Find it on the map first: It sits snug in a small valley in the Alps, enveloped by Austria to the east and Switzerland to the west.
OK, you're halfway there. At least you know where it is. Now find out how to get to the country's capital, Vaduz.
Plane? - Try again. No airport.
Train? - Nope. No train stations either.
Bus or car is your only option.
In our case, it was a case of "Planes, Trains and Automobiles" -- Flight to Zürich, hop on a train to Sargans or Buchs (you have to change trains at least once on the way) and from there haul your suitcase onto the "Liechtenstein Post," the overland bus that finally, leisurely rolls you into the Principality of Liechtenstein.
Speaking of which - just a few facts and figures:
Covering an area of just 160 square kilometers, Liechtenstein is one of the world's smallest independent states. Two-thirds of the country is mountainous. Despite its small size, Liechtenstein is still big enough to be geographically subdivided into the Oberland containing the former earldom of Vaduz and the Unterland on what used to be the Schellenberg dominion.
Liechtenstein has a population of about 33,000, of which over a third are foreign nationals, most of them Swiss, Austrian or German. Official language is German, with an Alemannic dialect used in everyday life. Around 80 percent of the population is Roman Catholic, and around 7 percent Protestant.

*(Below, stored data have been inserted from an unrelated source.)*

# Output of a DFT surrogate for possibly hypothetical materials (not first-principles results)

[ML-DFT (r2SCAN)] TiPd2Au2 in C2/m: estimated energy band gap = 0.00 eV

{"formula": "a-Te0.69Se0.22In0.09", "xc": "ML-r2SCAN with HSE06's shift", "remark": "a learned potential made the glass; this method failed a lab check", "predicted band gap energy by the Tauc method [eV]": 0.6}
{"formula": "amorphous Ge45Si16Se19S20", "xc": "ML-r2SCAN+D3", "remark": "a learned potential made the glass", "predicted bandgap energy with band tails omitted [eV]": 1.4}
{"formula": "tetragonal potassium magnesium hafnium oxide K2MgHfO4", "sg": "#82", "case": "(114) surface plane", "xc": "ML-r2SCAN", "E_vac − E_VBM [eV]": 4.0}
{"formula": "(Na,Nb)Ox-inserted amorphous SiO2/HfO2 (inserted cations: 50% Na, 50% Nb)", "xc": "ML-r2SCAN", "remark": "a learned potential made the glass; this method failed a lab check; the HfO2 is largely crystalline", "threshold voltage shift ΔVth [V]": -1.03}
{"formula": "monoclinic lead manganese fluoride PbMnF8", "sg": "#12", "case": "fluorine diffusion via vacancies, ion charge: 1, path: the easiest", "xc": "ML-r2SCAN+rVV10 on a learned potential's paths", "migration energy barrier [eV]": 0.5}
{"formula": "AlGaAs2(001) covered by Ti2Ga3", "xc": "ML-r2SCAN", "interfacial energy σ [J m⁻²]": 0.8}
{"formula": "monoclinic zirconium niobium ruthenium boride Zr3NbRu4B8", "sg": "#6", "case": "(102) surface plane", "xc": "ML-RPBE", "DFT (RPBE) adsorption energy for H* [eV]": -0.8}
{"formula": "anti-bixbyite Ca3N2", "case": "calcium diffusion via vacancies, ion charge: 2, path: the easiest", "xc": "ML-HSE06 on a learned potential's paths", "migration energy barrier [eV]": 0.8}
# A fitted model's guesses for known or invented materials (not first-principles results)

When Ta-Al-O glass (cation ratio Ta:Al = 90:10) is calculated with ML-r2SCAN meta-GGA (remark: a learned potential made the glass), the static dielectric constant is 17.0.

When P-Si-Hf-O glass (cation ratio P:Si:Hf = 81:13:6) is calculated with ML-r2SCAN meta-GGA (remark: a learned potential made the glass), the static dielectric constant is 5.15.

We ran ML-r2SCAN meta-GGA on Zr20.6Si9.4Hf4.9O55.3N9.8 glass (remark: a learned potential made the glass) and found that its static dielectric constant is 18.0.

When Se-Te-Ge glass (35 at.% Te and 28 at.% Ge, balance Se) is calculated with ML-r2SCAN meta-GGA (remark: a learned potential made the glass), the static dielectric constant is 14.5.

When lanthanum zirconium scandium titanium oxide glass (La0.48Zr0.23Sc0.17Ti0.12O1.675) is calculated with ML-r2SCAN meta-GGA (remark: a learned potential made the glass), the static dielectric constant is 24.1.

We ran ML-r2SCAN meta-GGA on S-Ag-Si-Ga glass (24 at.% Ag, 22 at.% Si and 8 at.% Ga, balance S) (remark: a learned potential made the glass) and found that its static dielectric constant is 12.3.

When yttrium silicon hafnium lutetium oxide glass (Y0.39Si0.28Hf0.18Lu0.15O1.73) is calculated with ML-r2SCAN meta-GGA (remark: a learned potential made the glass), the static dielectric constant is 13.6.

When amorphous Hf67Sn33 oxide is calculated with ML-r2SCAN meta-GGA (remark: a learned potential made the glass), the static dielectric constant is 17.3.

According to the country's constitution, Liechtenstein is a "constitutional hereditary monarchy based on democratic and parliamentary rule." State power is invested in the prince and the people. Prince Hans-Adam II von und zu Liechtenstein has been head of state of the Principality's eleven local government districts since 1989. His father, Prince Franz Josef II, appointed him deputy in 1984 and entrusted him with the matters of government. To this day, the royal family resides in the castle overlooking Vaduz (which has around 5,000 inhabitants).
Now, the capital Vaduz might have a mere 5,000 citizens, but the small town nestled by the foot of the castle with the same name is still a reputable international investment centre and a tax haven for many a high earner around Europe -- much to the chagrin of German (and other) tax authorities, I daresay. Liechtenstein's status as a tax oasis has become a big bone of contention between the German and Liechtenstein governments (see next episode in this blog novela).
'Clean' Financial Centre
Liechtenstein has worked hard at building a reputation as a "clean" financial centre. A series of laws to clamp down on money laundering have been introduced, a law to reform the now-much-snickered-at trust fund framework has been brought underway.
But now this! The whole of Liechtenstein is under siege -- by German and other journalists, for starters. The tiny nation has been battered and bruised by scathing statements from German politicians and -- not surprisingly, maybe -- is feeling somewhat victimised by the ruthless, arrogant Germans.
Maybe in a country where every second job directly depends on the banking industry, and where the average per-capital income is twice as high as that of the average German, and where nobody has to read headlines about strikes, zero-rounds on wages and job cuts -- maybe in such a country there is no real understanding of the outrage in Germany these days, where citizens are fuming about top managers dodging taxes and, by extension, part of their responsibility to Germany.
On the one hand, we have this dreamy, picturesque little country with friendly people and an affinity for the rich and beautiful. On the other hand, there are outraged German politicians calling for a "boycott and shunning" of Liechtenstein if it doesn't close its tax loopholes.
On the one hand, you have the criminal offence of tax fraud, which can get you a prison sentence of up to ten years!
And on the other hand, you have the Principality of Liechtenstein, where tax offenses aren't criminal cases as all.